In a bit of symbolic irony, the first day of the 55th annual International Whaling Commission meeting began with Japan trying to delete all conservation items from the week's agenda and ended with the delegates passing the landmark Berlin Initiative, which strengthens the conservation agenda within the IWC itself.
By a vote of 25 to 20, the IWC adopted the Berlin Initiative, named after the German city that's hosting this year's meeting; the initiative, among other things, provides for the creation of a conservation committee to draft a "Conservation Agenda" as well as the means to implement it. Passage of the initiative came hours after pro-whaling Japan fired the opening salvo of the meeting when the country attempted to wipe the agenda clean of any conservation items, including whale watching, whale sanctuaries, and (of course), the Berlin Initiative. Japan argued that such items had no place in an international body ostensibly devoted to regulating whaling.
"The Berlin Initiative finally brings the IWC into the 21st century," noted Patricia Forkan, The HSUS's executive vice president who has been attending IWC meetings since 1973. "The decision formally acknowledges the IWC's evolution over the past 50-plus years. This is an organization that has progressed well beyond the mere regulation of whaling and into the more enlightened arena of conservation, which will benefit all generations, including those not even born yet."
The Berlin Initiative almost didn't make it to a vote. Japan tried to kill it based on a procedural flaw, but Mexico, the initiative's author, removed the offending language without diminishing the document, and the vote proceeded. A Mexican commissioner set the tone for the vote by announcing: "A vote against this resolution is a vote against conservation."

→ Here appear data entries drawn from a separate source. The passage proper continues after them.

Computed properties of Bi2AuCuS4 (Pm)

This crystal was modelled from Sc2AgCuS4 (Pm; itself made from ScCuS2 by substitution) by replacing Sc by Bi, then replacing Ag by Au.

We optimised the atoms and lattice with plane-wave PBEsol in GPAW, keeping the symmetry. We then ran the hybrid PBE0 (VASP) and optB88-vdW+U (VASP; U = 5.2 eV on Cu d) on the result. For comparison we relaxed it with the machine-learned potential PET-OMat-S+D3(BJ).

Computing times, on virtual CPUs of a shared server
Method | k-points | One run
PBEsol (GPAW) | 4×7×4 | 3.4 min on 2 CPUs
optB88-vdW+U (VASP) | 4×7×4 | not given
LAK (VASP) | 4×7×4 | not given
PBE0 (VASP) | 3×4×2 | not given
PET-OMat-S+D3(BJ) | n/a | under 1 s on 1 CPU
One run is the wall time to compute the 8-atom cell from scratch, at fixed geometry with those k-points, plus any analysis of its bands, orbitals and charges, which differs between methods.

A machine-learned potential finds that this structure, once disturbed, distorts and gains at least 19 meV per atom. The PBE0 k-mesh misses a band edge, which was reached by a step of 0.24 eV along the PBEsol bands. Spin-orbit coupling is left out of the properties listed below, though the crystal holds Bi. The formation energy's elemental references include the S8 molecule.

Property | PBEsol | PBE0 | optB88-vdW+U | PET-OMat-S+D3(BJ)
Band gap (eV) | 0.07 | 1.42 | 0.21 | n/a
Formation energy (eV/atom) | −0.230 | n/a | n/a | −0.275
Volume per atom (Å³) | 22.30 | n/a | n/a | 22.31

At 0 K, PET-OMat-S+D3(BJ) finds it unstable, with imaginary vibration at the zone centre (down to 45i cm⁻¹).

Monoclinic, Pm (No. 6), with a = 6.384 Å, b = 4.002 Å, c = 6.984 Å, β = 90.4°
S 1a (0.723, 0, 0.861), 1b (0.227, 1/2, 0.661), 1b (0.707, 1/2, 0.307), 1a (0.240, 0, 0.181)
Bi 1b (0.015, 1/2, 0.002), 1a (0.991, 0, 0.499)
Cu 1a (0.594, 0, 0.171)
Au 1b (0.617, 1/2, 0.651)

The delegates responded in kind, although the vote clearly split along anti-whaling and pro-whaling lines, Forkan said. By passing the initiative, the commissioners have, as one observer noted, "put on record the foundations for more work on protecting whales and dolphins, both large and small, from by-catch, pollution, ship collisions and other growing threats to their populations."
The initiative could also have a beneficial side effect, The HSUS's Forkan noted. It could entice other countries to join the International Whaling Commission, particularly those nations that have historically viewed the IWC as a group that just argues about whale hunting all the time. "It could mean that those countries actually interested in whale conservation might join the IWC, which would help off-set the pro-whaling nations that Japan has enticed into the organization," Forkan said.
The opening day clearly didn't play out well for Japan, which hosted last year's IWC meeting. Not only did the island nation lose on the conservation votes, but it also lost on a proposal to allow secret ballots. According to the Associated Press, Japanese officials threatened to walk out of the IWC meeting if the Berlin Initiative passed.
Only time will tell if Japan follows through on its threat.